Yann Martel’s review of Michael Ignatieff’s The Lesser of Evils in his monthly letter to Stephen Harper:
The Lesser Evil is a study on liberal democracies and terrorism. How do a people who value freedom and dignity handle those who commit senseless violence against them? What is the right balance between the competing demands of rights and security? What can a democratic society allow itself to do and still call itself democratic? These are some of the questions that Mr. Ignatieff tries to answer. He looks at nations as diverse as Russia, the United Kingdom, the U.S., Germany, Italy, Spain, Sri Lanka, Chile, Argentina, Israel and Palestine, in their current state but also historically, to see how they have dealt with assaults by terrorists. He also makes literary references, to Dostoyevsky and Conrad, to Euripides and Homer. Throughout, the approach is open, fair and critical, the analysis is rigorous and insightful, the conclusions are wise. Last but not least, the style is engaging. Mr. Ignatieff has a fine pen. My favourite line in the book is this one, on page 121: “Liberal states cannot be protected by herbivores.”
Mr. Ignatieff is a passionate yet subtle defender of liberal democracies and he finds that generally the tools they already have at their disposal will do in times of terrorist threat. Indeed, he argues that overreaction to a threat can do more long-term harm to a liberal democracy than the threat itself. The U.S. Patriot Act and Canada’s Bill C-36 are two examples Mr. Ignatieff gives of well-meaning but redundant and misguided attempts to deal with terrorism. When the regular tools won’t do, he acknowledges that the choices faced by liberal democracies are difficult. He makes the case that when a society that values freedom and human dignity is confronted with a threat to its existence, it must move beyond rigid moral perfectionism or outright utilitarian necessity and—carefully, mindfully, vigilantly—follow a path of lesser evil, that is, allow itself to commit some infringements of the part in order to save the whole. It is a position that seeks to reconcile the realism necessary to fight terrorism with the idealism of our democratic values. To work one’s way through such treacherous ground, to get down to details and talk about torture and preemptive military action, to give just two examples, requires a mind that is tough, sharp and brave. I’m glad to say that Mr. Ignatieff has such a mind.
I haven’t read this book and doubt that I’ll bother. So, for the moment, I can only comment on what Martel has said about it.

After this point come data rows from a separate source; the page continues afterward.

aqueous oxidation of the Si-Si bond of SiH(OSiH3)(SiH3)-SiH3 (a cluster model of silicon's native oxide) by peracetic acid, 3 further explicit waters, etchant at 1 mol/L, multistep oxidation
functional: ωB97M-V/SMD//B3LYP-D4
remark: this method missed its lab check
gas-phase electronic part of the Gibbs energy barrier at 25 °C: 72.7 kJ/mol
continuum solvation part of the Gibbs energy barrier at 25 °C: -44.5 kJ/mol
zero-point part of the Gibbs energy barrier at 25 °C: 1.7 kJ/mol
thermal enthalpy part of the Gibbs energy barrier at 25 °C: -1.2 kJ/mol
entropic (-TΔS) part of the Gibbs energy barrier at 25 °C: 59.0 kJ/mol

cleavage of the Ti–O bond by H₃PO₄ in water for the Ti(OH)₃-OTi(OH)₃ cluster model of TiO₂, 3 further explicit waters, etchant at 1 mol/L, a path on which the metal first binds the new group
functional: ωB97M-V/SMD//B3LYP-D4
remark: this method missed its lab check; rough, as its top isn't a saddle; B3LYP-D4 and ωB97M-V disagree, so the saddle may be misplaced; the metal has fewer neighbors than in many solids, so may react far more easily than its film; the metal may hold too few waters; ωB97M-V's barriers on metals are below measured ones; forms with a further bridge, which can be much lower, were left out
gas-phase electronic part of the Gibbs energy barrier at 25 °C: 42.6 kJ/mol
continuum solvation part of the Gibbs energy barrier at 25 °C: 27.3 kJ/mol
zero-point part of the Gibbs energy barrier at 25 °C: -13.5 kJ/mol
thermal enthalpy part of the Gibbs energy barrier at 25 °C: 1.5 kJ/mol
entropic (-TΔS) part of the Gibbs energy barrier at 25 °C: -6.5 kJ/mol

aqueous cleavage of the Si-O bond of Si(OH)-O at a corner of the cage Si4O6, whose other corners bear H (a cluster model of SiO2) by HF2⁻, 3 further explicit waters, etchant at 1 mol/L, associative path
functional: ωB97M-V/SMD//B3LYP-D4
remark: this method missed its lab check
gas-phase electronic part of the Gibbs energy barrier at 25 °C: -103.5 kJ/mol
continuum solvation part of the Gibbs energy barrier at 25 °C: 67.9 kJ/mol
zero-point part of the Gibbs energy barrier at 25 °C: 11.4 kJ/mol
thermal enthalpy part of the Gibbs energy barrier at 25 °C: 1.1 kJ/mol
entropic (-TΔS) part of the Gibbs energy barrier at 25 °C: 52.0 kJ/mol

First-principles data

| crystal | case | theory | remark | intrinsic Ec from the steepest slope of the path (forward) [MV/cm] | Ec (intrinsic, max. path slope, backward) [MV/cm] |
|---|---|---|---|---|---|
| wurtzite GaN with 8.33% Ca and 4.17% Ta on the cation sublattice | no applied stress, one quasirandom Ga₄₂Ca₄Ta₂N₄₈ supercell, single-domain homogeneous reversal by way of the h-BN-type structure | r²SCAN+rVV10 | this method missed its lab check; real films switch at far lower fields | 33.3 | 34.1 |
DFT results

Calculations on WMo$_{3}$Se$_{2}$Te$_{6}$ (Pmm2, No. 25) with PET-OMat-S (machine-learned potential) (remark: doubtful: it includes the strain energy of another functional's geometry) yield an energy of mixing ΔE$_{mix}$ (reference states: Mo$_{2}$SeTe$_{3}$ and W$_{2}$SeTe$_{3}$, both in space group Pmm2) of 3.917 meV/atom.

- Er2YO4I (Cmcm): GGA-PBE atomic volume 17.7 A^3/atom
- Eu₂RhH₅ (#107): r2SCAN meta-GGA shear modulus G 29.7 GPa, modulus of elasticity 74 GPa
- NaF₃ (#166): GGA-PBE shear modulus G 4.6 GPa, modulus of elasticity 13 GPa
- KNbWO₆ (#143): r2SCAN meta-GGA calculated lowest direct bandgap 4.27 eV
Calculations on the reaction Hf(NMe2)4 → Hf(NMe2)3* + NMe2* (Hf(NMe2)4 = tetrakis(dimethylamido)hafnium) at a full inhibitor layer of 3-hexyne (bound by hexyne → C6H9* + H*; 2.6 per nm²) on pristine C54-TiSi₂(001) (1.57 nm² surface unit cell) with rev-vdW-DF2//r2SCAN+rVV10 (remark: not checked against measurements; the slab has a lower form) yield a transition-state energy (relative to the separated reactants) of 1.98 eV, an activation barrier (from the adsorbed state) of 2.52 eV, a shift of the transition-state energy by the inhibitor (inhibited less uninhibited surface, each at its best site) of 4.59 eV and a reaction energy (from the separated reactants to the adsorbed products) of 1.69 eV. With r2SCAN ΔSCF on r2SCAN+rVV10 geometries, we obtain for a surface O atom (bonded to H and Si, and to In of the adsorbate; 0.1 Å above the adsorbate-free surface's top heavy atom) beside the adsorbed product of the step In-O-H* + Hf(NMe2)4 → In-O-Hf(NMe2)3* + HNMe2 (earlier: InMe3 binds at O-H and loses Me as CH4, then H2O replaces the grafted group's Me with OH, releasing CH4 (twice)) on hydroxylated α-cristobalite SiO₂(101) (single silanols, 4.9 OH/nm²) (θ = 0.61 nm⁻²) (remark: its lab check passed, but had no case like this; the product may have lower forms) a core-level O 1s binding energy (from the vacuum level of the adsorbate-free surface, calibrated to one measured line) of 539.13 eV, a core-level O 1s binding-energy shift (relative to the substrate's own line) of 1.16 eV, an initial-state part of the O 1s shift (relative to the substrate's own line) of 1.09 eV and a final-state (screening) part of the O 1s shift (relative to the substrate's own line) of 0.07 eV. With LAK on r2SCAN geometries, we obtain for an O atom (bonded to 1 In, 1 Ga and 1 Zn; 3.37 Å from the defect) at interstitial H (charge -1; as a hydroxyl; nearest metals In at 2.6 Å, In at 2.7 Å, Zn at 2.8 Å, Ga at 2.8 Å and Zn at 3.2 Å) in a-In–Ga–Zn–O with cation ratio In:Ga:Zn = 2:1:1 (remark: such values missed their lab check; a learned potential made the glass; it may ionize in a larger cell; metals trap two of the electrons, and in HSE06 such forms are almost never as stable as charge +1) a quadrupole coupling C_Q of ¹⁷O of 4.55 MHz. Calculations on Al on Ni's site in NiSi2 (Fm-3m) with RPBE (remark: not checked against measurements) yield an isotropic principal value of the elastic dipole (positive if it expands the crystal) of 11.3 eV. Calculations on an O atom (bonded to 2 In and 1 Ga; 3.38 Å from the defect) at interstitial H (charge -1; as a hydroxyl; nearest metals Zn at 2.2 Å, In at 2.4 Å, In at 2.6 Å, Ga at 2.7 Å and Zn at 3.2 Å) in a-In–Ga–Zn–O with cation ratio In:Ga:Zn = 4:1:1 with r2SCAN meta-GGA (remark: such values missed their lab check; a learned potential made the glass; the structure isn't a minimum in HSE06; metals trap two of the electrons, and in HSE06 such forms are almost never as stable as charge +1; includes a lasting rearrangement of the glass) yield a quadrupole coupling C_Q of ¹⁷O of 5.00 MHz and a field-gradient asymmetry η of 0.32. Calculations on gaseous GeH3(OMe) with PBE0-D3(BJ) yield a shortest Ge-H distance (centre to ligand) of 1.521 Å, a longest Ge-H distance (centre to ligand) of 1.533 Å, a Ge-O distance (centre to ligand) of 1.776 Å, an intrinsic atomic orbital charge on the central Ge of 0.75 e and a Bader charge on the central Ge of 1.68 e. Calculations on tricarbonyl(trimethylenemethane)ruthenium adsorbed on a full inhibitor layer of pyridine (bound by pyridine → C5H4N* + ½ H2; 4.5 per nm²), less one molecule per cell, on bare TiN(100) slab (1.78 nm² surface unit cell, gas-phase pressure of 10 Pa) with transition-state theory on optB88-vdW//r2SCAN+rVV10 (remark: not checked against measurements; with estimated vibrations) yield a log10 of the equilibrium fractional coverage by the intact molecule, ignoring reactions (250 °C) of -8.7. With r2SCAN with spin–orbit coupling, we obtain for D022 Al3V (I4/mmm) (D022 structure) (remark: not checked against measurements) a ballistic conductance per area (across the (001) plane) of 0.0946 ×10¹⁵ S/m², a ballistic conductance per area (across the (100) plane) of 0.0704 ×10¹⁵ S/m², a ballistic conductance per area (across the (110) plane) of 0.0673 ×10¹⁵ S/m², a ballistic conductance per area (across the (101) plane) of 0.0775 ×10¹⁵ S/m², a ballistic conductance per area (across the (111) plane) of 0.0726 ×10¹⁵ S/m² and a ballistic conductance per area (mean over all planes) of 0.0804 ×10¹⁵ S/m². With binary-encounter-Bethe (BEB) theory on Hartree-Fock orbitals with an ωB97M-V threshold, we obtain for gaseous WCl5(NEtMe) (name: pentachloro(ethylmethylamido)tungsten) (remark: not checked against measurements; Hartree-Fock's electronic state may differ from DFT's) an electron-impact ionization rate coefficient (Maxwellian electrons, kT = 2 eV) of 4.4e-16 m³/s, an electron-impact ionization rate coefficient (Maxwellian electrons, kT = 3 eV) of 4.3e-15 m³/s, an electron-impact ionization rate coefficient (Maxwellian electrons, kT = 5 eV) of 3.2e-14 m³/s and an electron-impact ionization rate coefficient (Maxwellian electrons, kT = 10 eV) of 1.8e-13 m³/s. With HSE06 on r2SCAN geometries, we obtain for a Ga atom (bonded to 5 O; 2.38 Å from the defect) at interstitial H (charge -1; as a hydroxyl; nearest metals Zn at 2.3 Å, Ga at 2.4 Å, Zn at 2.7 Å, In at 2.8 Å and Ga at 2.8 Å) in amorphous In-Ga-Zn oxide (In:Ga:Zn = 3:1:2) (remark: such values missed their lab check; a learned potential made the glass; it may ionize in a larger cell; metals trap two of the electrons, and in HSE06 such forms are almost never as stable as charge +1; includes a lasting rearrangement of the glass) a quadrupole coupling C_Q of ⁷¹Ga of -20.2 MHz. Calculations on a Si-on-N antisite in β-Si₃N₄ (N site type: 3 × Si at mean 1.73 Å, spin polarization 1 μB at q = +2 and 0 μB at q = +1) with HSE06 hybrid DFT (remark: such barriers missed their lab check, and real ones can be far lower) yield a classical capture barrier from the configuration-coordinate curves (hole capture at charge +1) of 0.10 eV and a Marcus capture barrier (hole capture at charge +1) of 0.10 eV. Calculations on AlCl₃ adsorbate on a clean amorphous HfO₂ substrate (undissociated, 0.84 molecules/nm²) with r2SCAN+rVV10 (remark: not checked against measurements; one small patch, and a learned potential made the glass; counts from the monomer, though the vapour can be largely dimers) yield an adsorption energy (negative if bound) of -3.71 eV. Calculations on the reaction [C4H9N]H* + Ru(EtCp)2 → [C4H9N]Ru(EtCp)* + EtCpH (Ru(EtCp)2 = bis(ethylcyclopentadienyl)ruthenium) at a full inhibitor layer of butylamine (bound by BuNH2 → C4H10N* + ½ H2; 2.5 per nm²) on clean ruthenium (0001) surface (1.57 nm² surface unit cell) with r2SCAN+rVV10 (remark: not checked against measurements) yield a reaction energy (from the separated reactants to the adsorbed products) of 1.12 eV. Calculations on Cl on O's site next to a vacancy of O in α-quartz GeO2 (P3121) (in the lowest form on its migration path) with DFT (PBEsol) (remark: a rival form or path lies close; not checked against measurements) yield a lowest principal value of the elastic dipole (positive if it expands the crystal) (charge +1, Fermi level at the valence band top) of -2.9 eV, a middle principal value of the elastic dipole (positive if it expands the crystal) (charge +1, Fermi level at the valence band top) of 0.3 eV and a highest principal value of the elastic dipole (positive if it expands the crystal) (charge +1, Fermi level at the valence band top) of 3.2 eV. With ωB97M-V//ωB97X-D3(BJ), we obtain for the gas-phase dissociation MnCp(NH2)⁻ → Mn(NH2) + Cp⁻ (remark: not checked against measurements; a ground state's spin is unsure) a dissociation energy at 0 K of 1.95 eV. With r2SCAN meta-GGA, we obtain for vacancy-compensated Ca-doped Hf₀.₅Zr₀.₅O₂ (monoclinic, P21/c) with 3.12% Ca on cation sites and 1.56% vacancies on O sites (in-plane cell vectors of the polar phase's (111) plane scaled by +3% biaxial strain, own orientation of lowest energy, one special quasi-random Zr₁₆Hf₁₅CaO₆₃ cell) (remark: not checked against measurements) a shortest edge of the pseudocubic cell of 5.003 Å, a middle edge of the pseudocubic cell of 5.175 Å and a longest edge of the pseudocubic cell of 5.355 Å. Calculations on an adlayer of atomic Ti on Al-terminated γ-TiAl(110) (1.37 nm² cell) with RPBE//rev-vdW-DF2 (remark: not checked against measurements; lies above a mixture of thinner and denser layers in rev-vdW-DF2) yield a mean formation energy per adsorbate (4.4 per nm², against Ti(s)) of 0.26 eV, a mean formation energy per adsorbate (11.7 per nm², against Ti(s)) of 0.16 eV, a mean formation energy per adsorbate (13.1 per nm², against Ti(s)) of 0.14 eV and a mean formation energy per adsorbate (16.1 per nm², against Ti(s)) of 0.10 eV. Calculations on the reaction [C5H7O2]* + HfCp(NMe2)3 → NMe2* + [C5H7O2]Hf(C5H5)(NMe2)2* (HfCp(NMe2)3 = (cyclopentadienyl)tris(dimethylamido)hafnium) at a full inhibitor layer of acetylacetone (enol) (bound by Hacac → C5H7O2* + ½ H2; 2.7 per nm²) on clean copper (111) surface (1.48 nm² surface unit cell) with rev-vdW-DF2//r2SCAN+rVV10 (remark: not checked against measurements; an unconfirmed saddle) yield a transition-state energy (relative to the separated reactants) of 1.02 eV and an activation barrier (from the adsorbed state) of 1.63 eV. Calculations on gaseous HfEt⁺ (singlet, rearranged, cation of: ethylhafnium) with B2GP-PLYP-D3(BJ)//ωB97X-D3(BJ) yield an electronic energy of the triplet relative to the singlet of 0.21 eV. Calculations on polar Pca2₁ ZrO₂ with anion-site N at 3.12% and charge-compensating O vacancies at 1.56% of the O sites ((001)-oriented layer strained +2% along both in-plane axes, Zr₃₂O₆₁N₂ cell) with r2SCAN+rVV10 yield a mean Bader charge of Zr of 2.67 e, a mean Bader charge of O of -1.35 e and a mean Bader charge of N of -1.68 e. With RPBE//rev-vdW-DF2, we obtain for Al(C₂H₅)₂Cl(a) → Al(C₂H₅)Cl(a) + C₂H₅(a), CoAl(110), Al/Co termination an activation barrier from the adsorbed reactant of 0.02 eV and an energy of the transition state relative to the gas-phase reactant of -0.37 eV. With HSE06 hybrid DFT, we obtain for the H interstitial in zinc-blende GaAs (in the lowest-energy configuration along its migration path) (remark: the same calculation in r2SCAN missed its lab check) a relaxation volume (charge -1, Fermi level at the valence band top) of 3.1 Å³ and a relaxation volume (charge -1, Fermi level at the conduction band bottom) of -15.8 Å³. With HSE06-D3(BJ)//r2SCAN+rVV10, we obtain for the reaction H* + H* → H2(g) (recombinative desorption) at facing atoms of two dimer rows (Ge-H and Ge-H) on H-terminated Si(001)-(2×1) (surface cell area 2.36 nm²) (remark: r2SCAN+rVV10 missed its lab check on barriers; the path was followed in a higher electronic state) an activation barrier of 2.12 eV and a reverse barrier (from the adsorbed products) of 0.37 eV. Calculations on an isolated pair of neutral Se and Y atoms (lowest electronic state found, head-on collision, by centre-of-mass energy) with scalar-relativistic CCSD(T) (remark: not checked against measurements) yield a distance of closest approach (at 1 eV) of 1.863 Å, a distance of closest approach (at 3 eV) of 1.800 Å, a distance of closest approach (at 10 eV) of 1.652 Å, a distance of closest approach (at 30 eV) of 1.429 Å, a distance of closest approach (at 100 eV) of 1.132 Å and a distance of closest approach (at 300 eV) of 0.864 Å.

First-principles data

[CCSD(T)//ωB97X-D3(BJ)] gaseous [AlH3]2, name: aluminium trihydride dimer (remark: not checked against measurements): electron affinity (adiabatic, anion rearranged) = 0.43 eV, VDE of the anion after isomerisation = 2.30 eV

| compound | system | functional | shortest O-Ru distance (adsorbate O, surface Ru) [Å] |
|---|---|---|---|
| atomic O adsorbed on Ru(0001) precovered with 1.3 dmpd per nm² | 1.59 nm² cell, dmpd: 2,4-dimethylpentadienyl | rev-vdW-DF2 | 2.00 |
First-principles data

gaseous GeH3(OH)⁺, doublet, cation of: hydroxygermane | ωB97X-D3(BJ) | maximum H–Ge–O valence angle 112 deg
gaseous GeH3(OH)⁻, doublet, anion of: hydroxygermane | ωB97X-D3(BJ) (remark: the ion is at best metastable) | maximum H–Ge–O valence angle 155 deg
Simulation summary

## Sr3OTe2 (P-3m1)
HSE06 results
volume per atom: 30 A^3/atom

## stannite-type copper zinc germanium sulfide
CHGNet 0.3.0 (machine-learned potential) results
volume per atom: 19 A^3/atom

## full-Heusler TaFe2Al (Fm-3m)
r2SCAN results
volume per atom: 13 A^3/atom

## ScMnFe2Co2 (Imm2)
MACE-MPA-0 (machine-learned potential) results
volume per atom: 13 A^3/atom

## vacancy-ordered double perovskite rubidium hexachloroplatinate
SOGGA11 results
volume per atom: 37 A^3/atom
experiment: volume 26.81 Å³/atom (diffraction)

## ordered Mg0.2Cd0.8Se (I-4m2)
LDA results
volume per atom: 27 A^3/atom

## Ti2N2S (P-3m1)
PET-OMAD-S (machine-learned potential) results
volume per atom: 12 A^3/atom

## ordered PbS0.2Se0.8 (C2/m)
AM05 results
volume per atom: 28 A^3/atom

## HgHfCl6 (R-3), +4.5% uniaxial strain along [0001]
PET-OMat-S (machine-learned potential) results
volume per atom: 27 A^3/atom

## HfTe (I41md)
Hartree-Fock results
volume per atom: 25 A^3/atom

## ordered Mg0.5Cd0.25Zn0.25O (P-4m2), (001) biaxial strain, ε = +3%
rMS-RPBEl results
volume per atom: 13 A^3/atom

## vanadium digermanide (Fddd)
PET-OMAD-S (machine-learned potential) results
volume per atom: 14 A^3/atom

## CsLuCdBr6 (P312)
MACE-MPA-0 (machine-learned potential) results
volume per atom: 42 A^3/atom

## calcium antimonide (P-3m1)
TM results
volume per atom: 32 A^3/atom

## AgInTe2 (I-42m)
PET-MAD-S 1.6 (machine-learned potential) results
volume per atom: 34 A^3/atom
experiment: AgInTe2 (I-42d): volume 33.02 Å³/atom (diffraction)

## L12 Ni3Sn
r2SCAN results
volume per atom: 13 A^3/atom
experiment: volume 13.03 Å³/atom (diffraction)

Calculated properties

RuSr3O6 (space group C2/m, no. 12), [100] axis strained uniaxially by -0.5% / r2SCAN meta-GGA / maximum distance from Sr to its first-shell neighbors 2.575 Å / average strain perpendicular to the loading direction 0.138 %
SrNiPb2 (space group Cmcm) / r2SCAN meta-GGA / maximum distance from Sr to its first-shell neighbors 3.852 Å
W5MoSrS8 (space group P1, no. 1), pressurized to 5 GPa / r2SCAN meta-GGA / maximum distance from Sr to its first-shell neighbors 3.061 Å / relative volume change -6.244 %
BaSrNi2Zn2Ge4 (space group C222), at 12 GPa / r2SCAN meta-GGA / maximum distance from Sr to its first-shell neighbors 3.250 Å / relative volume change -11.65 %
Calculated properties

Crystal; Symmetry; System; Theory; Remark; Result
(100) Pd3Se surface; Cmcm, #63; slab thickness = 7.7 Å; optB88-vdW; doubtful: it includes the strain energy of another functional's geometry; surface energy 1.40 J/m²
Ir6SrSiAs3; P-6m2, #187; -; SCAN+rVV10; -; density of states within about 0.4 eV of the Fermi level 0.383 states/eV per atom
Ti2Nb6GaB7; Cm; close pair; r2SCAN meta-GGA; -; shortest distance between the two Ga atoms 2.245 Å
BiMgSrI; R-3m, #166; two-dimensional structure, layer count 2; DFT-LDA; -; electron affinity 3.88 eV
Ag2LiSbSe4; I-4, #82; -; evGW0@r2SCAN; -; theoretical gap between filled and empty levels 0.986 eV
(11-20) SnPbPo2 surface; R-3m, #166; slab thickness = 4.6 Å; MS0; -; electron affinity 3.82 eV
(001) AlCo6Fe5 surface; Immm, #71; slab thickness = 11.9 Å; PET-OMat-S (machine-learned potential); -; surface energy 2.43 J/m²
ZnKAs; P-6m2, #187; sulfur-for-arsenic substitution, 1/12 substitution; r2SCAN meta-GGA; doubtful; substitution energy -0.18 eV
Pt2IrMo3; P2/m, #10; -; r2SCAN meta-GGA; -; "lattice constant a 4.901 Å; lattice constant b 2.743 Å; lattice constant c 13.37 Å; density 16.08 g/cm³; mean distance to the nearest neighbour 2.717 Å; β of the conventional cell 90.05 °"
Pb2Cd2SnSe5; R-3m; (010) surface, 8.4 Å film; r2SCAN meta-GGA; -; electron affinity 3.64 eV
(100) OsLaGe3 surface; I4mm, #107; slab thickness = 17.7 Å; HSE06 hybrid DFT; doubtful: it includes the strain energy of another functional's geometry; surface energy 1.30 J/m²
Ba2F2BrI; P4mm, #99; tellurium-for-bromine substitution, 1/4 substitution; r2SCAN+D3(BJ)-ATM; -; "theoretical widest gap near the Fermi level 3.141 eV; theoretical gap between filled and empty levels 0.613 eV"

{"compound": "CuS2Y (1 0 0) surface", "space_group": "Pnma, #62", "system": "6.6 Å thick film", "method": "SOGGA", "electron affinity (EA) [eV]": 3.32}
{"compound": "Al2CuNi2 (11-20) surface", "space_group": "R3m, #160", "system": "9.3 Å thick film", "method": "HSE06", "density of states within about 0.2 eV of the Fermi energy [states/eV per atom]": 0.344}
{"compound": "ReS6TaW", "space_group": "Cm, #8", "system": "two-dimensional crystal, 3L", "method": "HSE12s+SOC", "calculated energy band gap [eV]": 1.11}
{"compound": "CdCl6Sn (11-20) surface", "space_group": "R-3, #148", "system": "9.4 Å thick film", "method": "HSE12", "calculated E_g (direct) [eV]": 2.925}
{"compound": "CuGaPt2", "space_group": "I4/mmm, #139", "method": "r2SCAN+SOC", "density of states within about 0.2 eV of the Fermi energy [states/eV per atom]": 0.248, "mean Fermi speed [10⁵ m/s]": 9.473}
{"compound": "Rb2MgMnF6", "space_group": "P4/mmm", "method": "PBEsol", "remark": "not the ground state", "C44 [GPa]": 36.79, "largest atomic spin magnetic moment [Bohr magnetons]": 4.553, "Poisson's ratio (Hill)": 0.277, "isotropic aggregate V_P [km/s]": 5.346, "aggregate shear-wave velocity V_S [km/s]": 2.969, "Debye temperature from elastic constants [K]": 406.9}
{"compound": "Mg2Pb2S3Se", "space_group": "Pm", "system": "Sb substituting for S (site 3 of 3), 1 in 12", "method": "HSE06", "remark": "doubtful: it includes the strain energy of another functional's geometry", "ΔE_sub [eV]": 2.98}
{"compound": "CoSn4", "space_group": "P4/nbm", "method": "r2SCAN+rVV10", "density of states within about 0.2 eV of the Fermi energy [states/eV per atom]": 0.396}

This business of carefully examining how the ideals of democracy can be bent to meet real problems – funny, I thought democracy was made real at least in part by our unwillingness to sacrifice its ideals to “terror”. Some say that it’s when the ideals are most difficult to defend is the time they’re most important. And this – “Liberal states cannot be protected by herbivores”???? WTF. Does that mean no vegetarians in Canada’s armed forces?
I’ve read some of Ignatieff’s earlier works. Didn’t like them in terms of ‘point of view’. Doesn’t sound as though I’d like this one either. No more than I am fond of the man. I suppose it’s good news that Ignatieff can wield a pen effectively. But it also matters what he’s saying.